#### [Problem requirements]
Reproduce each line below with no alterations.

#### [Data excerpt]
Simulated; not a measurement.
{"formula": "Rb2Cu4Cm4S9", "space_group": "C2/m", "property": "Bader charges", "method": {"name": "r²SCAN, with Bader's analysis of the density", "program": "our DFT code", "known_error": "In our tests on over 100 crystals, our DFT code's and VASP's mean charges of an element differed by 0.01 e in the median, and by about 0.3 e at most, in perchlorates, where our DFT code's match a calculation with all the electrons."}, "notes": ["Sites are numbered by element in the order of the structure's list, and are given only where an element's atoms differ by 0.05 e or more.", "A Bader charge is not an oxidation state: in a salt it's usually smaller, and in an alloy it also counts how the atoms share the space.", "Our own script averages the atoms' charges, and gives any maximum of the density on a bond between two like atoms of a non-metal or metalloid to those atoms.", "The values leave out spin–orbit coupling.", "The remaining notes are on the crystal's structure and ground state.", "Nearly all the compounds of Cm from which the hull is built are copies of like elements' compounds, so a missing competing phase is likelier than usual.", "r²SCAN can choose the wrong magnetic order, or give one to a crystal that really has none."], "structure": {"cell": {"a": 13.99, "b": 4.005, "c": 16.219, "beta": 109.13}, "sites": [["Rb", "4i", 0.0264, 0, 0.7691], ["Cu", "4i", 0.2483, 0, 0.2275], ["Cu", "4i", 0.4332, 0, 0.5406], ["Cm", "4i", 0.2322, 0, 0.6037], ["Cm", "4i", 0.3457, 0, 0.9465], ["S", "2a", 0, 0, 0], ["S", "4i", 0.1359, 0, 0.4263], ["S", "4i", 0.2986, 0, 0.1029], ["S", "4i", 0.3399, 0, 0.7773], ["S", "4i", 0.3928, 0, 0.3758]], "relaxed_in": "r²SCAN", "starting_structure": "a guess, made by putting other elements into another crystal's structure, with its cell estimated from like compounds, by learned potentials and a fit to DFT's volumes"}, "values": {"mean_charges_e": {"Rb": 0.82, "Cu": 0.46, "Cm": 1.81, "S": -1.19}, "charges_of_unlike_sites_e": {"Cm1": 1.78, "Cm2": 1.83, "S1": -1.32, "S2": -1.18, "S3": -1.24, "S4": -1.14, "S5": -1.13}, "mean_basin_volumes_Å3": {"Rb": 25.8, "Cu": 14.1, "Cm": 19.1, "S": 27.2}}, "ground_state": {"method": "r²SCAN", "program": "our DFT code", "energy_above_hull_meV_per_atom": 9, "magnetic_order": "antiferromagnetic"}, "notes_on_the_results": {"notes": ["The remaining notes are on the crystal's structure and ground state.", "The crystal's relaxation began in space group P-1 with 19 atoms in the primitive cell, and ended within 0.03 Å of the higher symmetry of space group C2/m.", "At its size, the gap in r²SCAN is typically 20 to 40% too narrow, by our tests, and can be under half the real one."]}, "run_times": {"this_property": ["Our DFT code, r²SCAN single point with Bader charges (19 atoms, 100 k-points, spin-polarised): 6.2 min on 16 vCPUs (Intel Xeon)."]}}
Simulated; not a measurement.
{"formula": "SrPtGe", "space_group": "P2_13", "property": "plasma frequency and Fermi velocity", "method": {"name": "r²SCAN", "program": "The DFT code and BoltzTraP2 26.3.1", "known_error": "In our tests on 28 metals, its plasma frequencies missed the measured ones by 13% in the median and were mostly too high, most of all in the magnets Fe and FeSn, at 1.7 and 2.6 times the measured."}, "notes": ["BoltzTraP2 interpolated the bands from 48 irreducible k-points. The sums over the Fermi surface are at 300 K, without spin–orbit coupling. The plasma frequency is Drude's, unscreened. All electrons are taken to have one mean free path λ, which isn't calculated. Correlations that make electrons heavier are left out."], "structure": {"cell": {"a": 6.627}, "sites": [["Sr", "4a", 0.1176, 0.1176, 0.1176], ["Pt", "4a", 0.8336, 0.8336, 0.8336], ["Ge", "4a", 0.4156, 0.4156, 0.4156]], "relaxed_in": "r²SCAN", "starting_structure": "a calculated one from the Materials Project"}, "values": {"plasma_frequency_eV": 2.75, "rms_fermi_velocity_1e5_m_per_s": 6.23, "resistivity_times_mean_free_path_1e-16_ohm_m2": 41.0}, "ground_state": {"method": "r²SCAN", "program": "dft", "energy_above_hull_meV_per_atom": 0, "magnetic_order": "none"}, "run_times": {"this_property": ["r²SCAN single point with band energies (12 atoms, 250 k-points, bands at 22 k-points): 21 s on 4 vCPUs (AMD EPYC).", "r²SCAN single point with band energies, 2 runs (12 atoms, 250 k-points): 13 s (bands at 48 k-points) and 37 s (bands at 320 k-points) on 16 vCPUs (AMD EPYC).", "BoltzTraP2, band interpolation and Boltzmann transport, 2 runs (12 atoms, 6 bands): 3 s (48 irreducible k-points) and 4 s (22 irreducible k-points) on 4 vCPUs (AMD EPYC).", "Together these used 15 vCPU-minutes."]}}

#### [Problem solution]
Simulated; not a measurement.
{"formula": "Rb2Cu4Cm4S9", "space_group": "C2/m", "property": "Bader charges", "method": {"name": "r²SCAN, with Bader's analysis of the density", "program": "our DFT code", "known_error": "In our tests on over 100 crystals, our DFT code's and VASP's mean charges of an element differed by 0.01 e in the median, and by about 0.3 e at most, in perchlorates, where our DFT code's match a calculation with all the electrons."}, "notes": ["Sites are numbered by element in the order of the structure's list, and are given only where an element's atoms differ by 0.05 e or more.", "A Bader charge is not an oxidation state: in a salt it's usually smaller, and in an alloy it also counts how the atoms share the space.", "Our own script averages the atoms' charges, and gives any maximum of the density on a bond between two like atoms of a non-metal or metalloid to those atoms.", "The values leave out spin–orbit coupling.", "The remaining notes are on the crystal's structure and ground state.", "Nearly all the compounds of Cm from which the hull is built are copies of like elements' compounds, so a missing competing phase is likelier than usual.", "r²SCAN can choose the wrong magnetic order, or give one to a crystal that really has none."], "structure": {"cell": {"a": 13.99, "b": 4.005, "c": 16.219, "beta": 109.13}, "sites": [["Rb", "4i", 0.0264, 0, 0.7691], ["Cu", "4i", 0.2483, 0, 0.2275], ["Cu", "4i", 0.4332, 0, 0.5406], ["Cm", "4i", 0.2322, 0, 0.6037], ["Cm", "4i", 0.3457, 0, 0.9465], ["S", "2a", 0, 0, 0], ["S", "4i", 0.1359, 0, 0.4263], ["S", "4i", 0.2986, 0, 0.1029], ["S", "4i", 0.3399, 0, 0.7773], ["S", "4i", 0.3928, 0, 0.3758]], "relaxed_in": "r²SCAN", "starting_structure": "a guess, made by putting other elements into another crystal's structure, with its cell estimated from like compounds, by learned potentials and a fit to DFT's volumes"}, "values": {"mean_charges_e": {"Rb": 0.82, "Cu": 0.46, "Cm": 1.81, "S": -1.19}, "charges_of_unlike_sites_e": {"Cm1": 1.78, "Cm2": 1.83, "S1": -1.32, "S2": -1.18, "S3": -1.24, "S4": -1.14, "S5": -1.13}, "mean_basin_volumes_Å3": {"Rb": 25.8, "Cu": 14.1, "Cm": 19.1, "S": 27.2}}, "ground_state": {"method": "r²SCAN", "program": "our DFT code", "energy_above_hull_meV_per_atom": 9, "magnetic_order": "antiferromagnetic"}, "notes_on_the_results": {"notes": ["The remaining notes are on the crystal's structure and ground state.", "The crystal's relaxation began in space group P-1 with 19 atoms in the primitive cell, and ended within 0.03 Å of the higher symmetry of space group C2/m.", "At its size, the gap in r²SCAN is typically 20 to 40% too narrow, by our tests, and can be under half the real one."]}, "run_times": {"this_property": ["Our DFT code, r²SCAN single point with Bader charges (19 atoms, 100 k-points, spin-polarised): 6.2 min on 16 vCPUs (Intel Xeon)."]}}
Simulated; not a measurement.
{"formula": "SrPtGe", "space_group": "P2_13", "property": "plasma frequency and Fermi velocity", "method": {"name": "r²SCAN", "program": "The DFT code and BoltzTraP2 26.3.1", "known_error": "In our tests on 28 metals, its plasma frequencies missed the measured ones by 13% in the median and were mostly too high, most of all in the magnets Fe and FeSn, at 1.7 and 2.6 times the measured."}, "notes": ["BoltzTraP2 interpolated the bands from 48 irreducible k-points. The sums over the Fermi surface are at 300 K, without spin–orbit coupling. The plasma frequency is Drude's, unscreened. All electrons are taken to have one mean free path λ, which isn't calculated. Correlations that make electrons heavier are left out."], "structure": {"cell": {"a": 6.627}, "sites": [["Sr", "4a", 0.1176, 0.1176, 0.1176], ["Pt", "4a", 0.8336, 0.8336, 0.8336], ["Ge", "4a", 0.4156, 0.4156, 0.4156]], "relaxed_in": "r²SCAN", "starting_structure": "a calculated one from the Materials Project"}, "values": {"plasma_frequency_eV": 2.75, "rms_fermi_velocity_1e5_m_per_s": 6.23, "resistivity_times_mean_free_path_1e-16_ohm_m2": 41.0}, "ground_state": {"method": "r²SCAN", "program": "dft", "energy_above_hull_meV_per_atom": 0, "magnetic_order": "none"}, "run_times": {"this_property": ["r²SCAN single point with band energies (12 atoms, 250 k-points, bands at 22 k-points): 21 s on 4 vCPUs (AMD EPYC).", "r²SCAN single point with band energies, 2 runs (12 atoms, 250 k-points): 13 s (bands at 48 k-points) and 37 s (bands at 320 k-points) on 16 vCPUs (AMD EPYC).", "BoltzTraP2, band interpolation and Boltzmann transport, 2 runs (12 atoms, 6 bands): 3 s (48 irreducible k-points) and 4 s (22 irreducible k-points) on 4 vCPUs (AMD EPYC).", "Together these used 15 vCPU-minutes."]}}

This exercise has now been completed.